Right, it will always return the last added doc under that ID; I'm not
disputing that part.
I am disputing that it's really "real-time" given that it's built on
top of "near-real-time". Ie calling this real-time is over-selling
it, I think; the performance will not be great?
Another thing to consider is NRTCachingDir; it's good for reducing
latency when you are frequently flushing tiny segments (make the
reopen IO-less, except for the ID lookups, unless you use MemCodec, at
which point the NRT open is fully IO free).
The approach here is to always reopen the reader on-demand when a RT get arrives, ie, if any changes had been made to the index with IndexWriter?
I was thinking ahead to a more generic version where one could specify the clock (I think this will be needed for future distrib indexing support). I actually first added a version that took an explicit clock but then simplified it to always use the latest clock and marked it as experimental.
What kind of "clocks" would one want to plug in here? Do you mean you
could choose to accept some staleness if you wanted (plug in a clock
that only increments periodically if there had been updates)?

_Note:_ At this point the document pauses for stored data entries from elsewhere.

First-principles data

Be2P4SiSn in I-4, #82 was studied in PBEsol, where its volume per atom equals 17.9 Å³/atom.

Sn2OFBr in Cmme was studied in LDA, where its hole conductivity effective mass (directional harmonic mean) equals 1.148 mₑ.

mercury selenide (HgSe) in Pnma, #62 ((100) plane strained biaxially by -2.25%, remaining dimensions unchanged) was studied in PET-OMAD-S+D3(BJ) (machine-learned potential) (remark: doubtful: it relaxed to a cell whose proportions differ from the given one's by over 8%; without LO-TO splitting), where its ω_max(Γ) equals 204 cm-1. Experiment gives unstrained HgSe (F-43m) a highest zone-centre phonon of 133 cm⁻¹ (90 K, Raman scattering).

Ba2CaAl2As4 in C2/m was studied in r2SCAN, where its formation enthalpy equals -1.17 eV/atom.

Calculated properties

With PBEsol+DMFT, we obtain for LiNbIrIn (F$\bar{4}$3m, no. 216) a long-time d-shell moment in the paramagnet (maximum over sites) of 0.000 μ_B and a highest instantaneous on-site magnetic moment of the d electrons of 1.731 μ_B.
Calculations on C12H12F4CuN2 (P-1) with PBEsol+DMFT yield a long-time d-shell moment in the paramagnet (maximum over sites) of 0.919 μ_B and a highest instantaneous on-site magnetic moment of the d electrons of 0.972 μ_B.
With PBEsol+DMFT, we obtain for Mn$_7$S$_2$Te$_5$ (R3m, no. 160) a long-time d-shell moment in the paramagnet (maximum over sites) of 4.840 μ_B and a highest instantaneous on-site magnetic moment of the d electrons of 4.857 μ_B.
Calculations on MgMn$_2$O$_3$ (C2/m, no. 12) with PBEsol+DMFT yield a long-time d-shell moment in the paramagnet (maximum over sites) of 4.848 μ_B and a highest instantaneous on-site magnetic moment of the d electrons of 4.863 μ_B.
Calculations on LiNbO3-type ZnTiO$_3$ (+2.25% shear strain between [0001] and [1-100]) with PBEsol+DMFT yield a long-time d-shell moment in the paramagnet (maximum over sites) of 0.000 μ_B and a highest instantaneous on-site magnetic moment of the d electrons of 1.169 μ_B.
With PBEsol+DMFT, we obtain for CaSc$_2$TiP$_4$ (P2/m, no. 10) a long-time d-shell moment in the paramagnet (maximum over sites) of 0.055 μ_B, a highest instantaneous on-site magnetic moment of the d electrons of 1.520 μ_B and a quasiparticle mass enhancement of 1.055.
With PBEsol+DMFT, we obtain for Cu6SnO8 (Fm-3m) (at 1.5 GPa) a long-time d-shell moment in the paramagnet (maximum over sites) of 0.810 μ_B and a highest instantaneous on-site magnetic moment of the d electrons of 0.926 μ_B.
With PBEsol+DMFT, we obtain for MnNi$_3$Pt (I4mm, no. 107) (on the lattice of MnNi3Co) a long-time d-shell moment in the paramagnet (maximum over sites) of 3.003 μ_B and a highest instantaneous on-site magnetic moment of the d electrons of 3.288 μ_B.
With PBEsol+DMFT, we obtain for Ba$_4$NiAgO$_8$ (Cmmm, no. 65) (+2% uniaxial strain along [100]) a long-time d-shell moment in the paramagnet (maximum over sites) of 0.121 μ_B, a highest instantaneous on-site magnetic moment of the d electrons of 1.208 μ_B and a quasiparticle mass enhancement of 1.127.
Calculations on LaRuFeSi2 (I-4m2) with PBEsol+DMFT yield a long-time d-shell moment in the paramagnet (maximum over sites) of 0.356 μ_B, a highest instantaneous on-site magnetic moment of the d electrons of 1.758 μ_B and a quasiparticle mass enhancement of 1.292.
With PBEsol+DMFT, we obtain for Ru$_5$Ir$_2$Si$_2$Ge$_2$ (P3m1, no. 156) a long-time d-shell moment in the paramagnet (maximum over sites) of 0.639 μ_B, a highest instantaneous on-site magnetic moment of the d electrons of 1.659 μ_B and a quasiparticle mass enhancement of 1.328.
Calculations on VS2H (R3m) (+1% uniaxial strain along [1-100]) with PBEsol+DMFT yield a long-time d-shell moment in the paramagnet (maximum over sites) of 0.000 μ_B and a highest instantaneous on-site magnetic moment of the d electrons of 1.724 μ_B.
Calculations on Pt2Ti2MoWS12 (C2) (on the lattice of Pt2Sn2MoWS12) with PBEsol+DMFT yield a long-time d-shell moment in the paramagnet (maximum over sites) of 2.372 μ_B and a highest instantaneous on-site magnetic moment of the d electrons of 2.743 μ_B.
With PBEsol+DMFT, we obtain for K2CuAuCl6 (I4/mmm) (+0.5% biaxial strain in the (001) plane) a long-time d-shell moment in the paramagnet (maximum over sites) of 0.001 μ_B and a highest instantaneous on-site magnetic moment of the d electrons of 0.248 μ_B.
Calculations on NaMnBi (P4/nmm, no. 129) with PBEsol+DMFT yield a long-time d-shell moment in the paramagnet (maximum over sites) of 4.728 μ_B and a highest instantaneous on-site magnetic moment of the d electrons of 4.758 μ_B.
Calculations on FeIr$_4$Cd$_3$ (P4/mmm, no. 123) with PBEsol+DMFT yield a long-time d-shell moment in the paramagnet (maximum over sites) of 2.859 μ_B and a highest instantaneous on-site magnetic moment of the d electrons of 3.027 μ_B.
With PBEsol+DMFT, we obtain for Mn8Co10NiPd (I4/mmm) a long-time d-shell moment in the paramagnet (maximum over sites) of 3.101 μ_B and a highest instantaneous on-site magnetic moment of the d electrons of 3.367 μ_B.
Calculations on PdAu$_2$F$_5$ (C2/m, no. 12) with PBEsol+DMFT yield a long-time d-shell moment in the paramagnet (maximum over sites) of 1.726 μ_B and a highest instantaneous on-site magnetic moment of the d electrons of 1.802 μ_B.
With PBEsol+DMFT, we obtain for Ag2TiSe3 (Cmc21) a long-time d-shell moment in the paramagnet (maximum over sites) of 0.030 μ_B and a highest instantaneous on-site magnetic moment of the d electrons of 1.510 μ_B.
Calculations on CaFeOTe (P2$_1$/m, no. 11) (+1% biaxial strain in the (001) plane) with PBEsol+DMFT yield a long-time d-shell moment in the paramagnet (maximum over sites) of 3.771 μ_B and a highest instantaneous on-site magnetic moment of the d electrons of 3.805 μ_B.
With PBEsol+DMFT, we obtain for Mg2Fe2Ge2N (C2/m) (+0.5% biaxial strain in the (010) plane) a long-time d-shell moment in the paramagnet (maximum over sites) of 0.319 μ_B, a highest instantaneous on-site magnetic moment of the d electrons of 1.802 μ_B and a quasiparticle mass enhancement of 1.400.
Calculations on La$_2$Rh$_4$FeP$_3$ (P$\bar{4}$m2, no. 115) with PBEsol+DMFT yield a long-time d-shell moment in the paramagnet (maximum over sites) of 2.463 μ_B and a highest instantaneous on-site magnetic moment of the d electrons of 2.701 μ_B.
Calculations on KVS$_2$O$_8$ (C2/m, no. 12) with PBEsol+DMFT yield a long-time d-shell moment in the paramagnet (maximum over sites) of 1.972 μ_B and a highest instantaneous on-site magnetic moment of the d electrons of 2.151 μ_B.
Calculations on MnNi$_7$ (Fm$\bar{3}$m, no. 225) with PBEsol+DMFT yield a long-time d-shell moment in the paramagnet (maximum over sites) of 3.530 μ_B and a highest instantaneous on-site magnetic moment of the d electrons of 3.688 μ_B.
Calculations on VCu$_6$In (P4/mmm, no. 123) with PBEsol+DMFT (remark: not the ground state) yield a long-time d-shell moment in the paramagnet (maximum over sites) of 2.475 μ_B and a highest instantaneous on-site magnetic moment of the d electrons of 2.925 μ_B.
With PBEsol+DMFT, we obtain for HfNbS$_4$ (P$\bar{3}$m1, no. 164) (+0.8% uniaxial strain along [1-100]) a long-time d-shell moment in the paramagnet (maximum over sites) of 0.230 μ_B, a highest instantaneous on-site magnetic moment of the d electrons of 1.684 μ_B and a quasiparticle mass enhancement of 1.171.
Calculations on FeGaAl (P4$_2$/mmc, no. 131) with PBEsol+DMFT (remark: not the ground state) yield a long-time d-shell moment in the paramagnet (maximum over sites) of 0.727 μ_B, a highest instantaneous on-site magnetic moment of the d electrons of 1.802 μ_B and a quasiparticle mass enhancement of 2.098.
Calculations on Co$_3$Ni (P$\bar{6}$m2, no. 187) (+1% biaxial strain in the (0001) plane) with PBEsol+DMFT yield a long-time d-shell moment in the paramagnet (maximum over sites) of 0.797 μ_B, a highest instantaneous on-site magnetic moment of the d electrons of 1.621 μ_B and a quasiparticle mass enhancement of 2.160.
Calculations on HfTiV$_2$Si$_4$ (Pmmm, no. 47) with PBEsol+DMFT yield a long-time d-shell moment in the paramagnet (maximum over sites) of 0.351 μ_B, a highest instantaneous on-site magnetic moment of the d electrons of 1.866 μ_B and a quasiparticle mass enhancement of 1.257.
Calculations on Mn$_2$CoIn (F$\bar{4}$3m, no. 216) with PBEsol+DMFT yield a long-time d-shell moment in the paramagnet (maximum over sites) of 3.277 μ_B and a highest instantaneous on-site magnetic moment of the d electrons of 3.497 μ_B.
Calculations on beta-MoSi2 (P6422) with PBEsol+DMFT yield a long-time d-shell moment in the paramagnet (maximum over sites) of 0.000 μ_B and a highest instantaneous on-site magnetic moment of the d electrons of 1.676 μ_B.
With PBEsol+DMFT, we obtain for MoZr$_2$Se$_3$Te$_3$ (P3m1, no. 156) a long-time d-shell moment in the paramagnet (maximum over sites) of 0.371 μ_B, a highest instantaneous on-site magnetic moment of the d electrons of 1.926 μ_B and a quasiparticle mass enhancement of 1.188.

But, stepping back, this approach (open new NRT reader on demand) seems dangerous? Ie perf will be poor if a client has one thread constantly updating and another constantly doing RT get?
It's better than what we have today, and it can be optimized in the future.
I agree, progress not perfection.
One way would be with a bloom filter of updates that are not yet visible. Another way will again relate to recovery in distributed indexing, when we'll need to ask another node what all the latest updates after clock x were (and since we'll have those on hand, we can check any realtime-get against that first).
Maybe Solr should use a transaction log (like ElasticSearch)? I think
(not certain) that ES serves a RT get directly out of its transaction
log if the doc is in it (else falls back to the reader)? Then
simultaneous updates + gets should really be real-time. But I
realize that'd be a much bigger change...